Uma, pictured here, is one of my students. Intelligent, sharp as a tack--and thoughtful, kind, and considerate to boot. She’s also highly articulate and skilled in computer use, the most skilled of the 51 students in my M.Ed class.
She'd be a great snag for a would-be suitor.
Well, guess what? Yesterday, shortly before I took this picture, she gave me an invitation to her wedding. She's to be married in four days' time.
Uma and I get along pretty well. I was surprised she hadn't told me before that she was so soon to be married. I asked her when it was that she first found out.
"About ten days ago," she said.
"Did you know the man before the announcement of your engagement?"
"Oh yes," she said. "He's my cousin. My uncle’s son."
Not necessarily a first cousin, I hasten to add; maybe second or third cousin. I don’t know. As in Africa, in India the term “cousin” and “uncle” can have various interpretations. My students often call me “uncle,” for example. It’s used out of respect and is a polite term of endearment.
The families of Uma and her beau had put their heads together and arranged for this marriage to take place. I don’t know how much choice Uma or her husband had in the matter. For all I know, the marriage may have been arranged by the parents a long time ago. In South India, as elsewhere in the world, all kinds of considerations factor into the family selection of marriage partners for the children. Love is not usually one of them. Love is expected to come later--maybe.

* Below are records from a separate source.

Computed values

Calculations on MgBeSi2As4 (I-4, No. 82) with r2SCAN+rVV10+SOC yield a volume of 21 Å³/atom.

With HSE, we obtain for Mg3CuGa3Ge2 (P-62m, No. 189) a volume of 18 Å³/atom.

With r²SCAN, we obtain for YNiIn2 (Cmcm, No. 63) a volume of 21 Å³/atom. Experimentally, it has a volume of 20.52 Å³/atom (diffraction).

With BLYP, we obtain for Au2Cu2TiS4 (I-42m) a volume of 22 Å³/atom.

With DFT-LDA, we obtain for In2AlPSb2 (Cm, No. 8) (4 GPa) a volume of 27 Å³/atom.

Calculations on Cu2ZnSnSeTe3 (Cm, No. 8) (under biaxial strain of +1% in the (001) plane) with HSE yield a volume of 28 Å³/atom.

With SG4, we obtain for SnSi3 (P-4m2, No. 115) (2 GPa) a volume of 22 Å³/atom.

With r²SCAN, we obtain for MnCoNi4 (Pmm2, No. 25) (5 GPa) a volume of 11 Å³/atom.

Calculations on MgSn2P2 (Cmc21, No. 36) with GGA-PBEsol yield a volume of 24 Å³/atom.

Calculations on SnSi2Ge2 (Cm, No. 8) with PET-OMAD-S (machine-learned potential) yield a volume of 24 Å³/atom.

With PET-OMAD-S (machine-learned potential), we obtain for Pb2BiI (R-3m, No. 166) a volume of 36 Å³/atom.

With MACE-MPA-0 (machine-learned potential), we obtain for Ba2RuBO6 (Fm-3m) (remark: not the ground state) a volume of 12 Å³/atom.

With r²SCAN, we obtain for Ta3Mo (P2/m, No. 10) a volume of 17 Å³/atom.

With r²SCAN, we obtain for TaTi3C2N2 (I4/mmm, No. 139) a volume of 10 Å³/atom.

With SevenNet-l3i5 (machine-learned potential), we obtain for Co2AgAl (P3m1, No. 156) (uniaxially strained by -1% along [1-100]) a volume of 14 Å³/atom.

With r²SCAN, we obtain for CaMg3As2N6 (P1, No. 1) a volume of 13 Å³/atom.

But Uma was bubbling with excitement when she gave me the invitation. She was passing invitations around to several of her classmates, too. Uma is about to become the wife of a man who will whisk her away to Kuwait in the Middle East, where he works as an accountant.
Together they’ll make a fortune and a family and live happily ever after.
If it’s customary for marriages to be arranged in India, what’s the harm in that? The divorce rate here is about 1-2%; in America and England it’s over 50%.
They’re even beginning to wonder, in England, if it’s worth getting married at all.
Which system works best? You decide.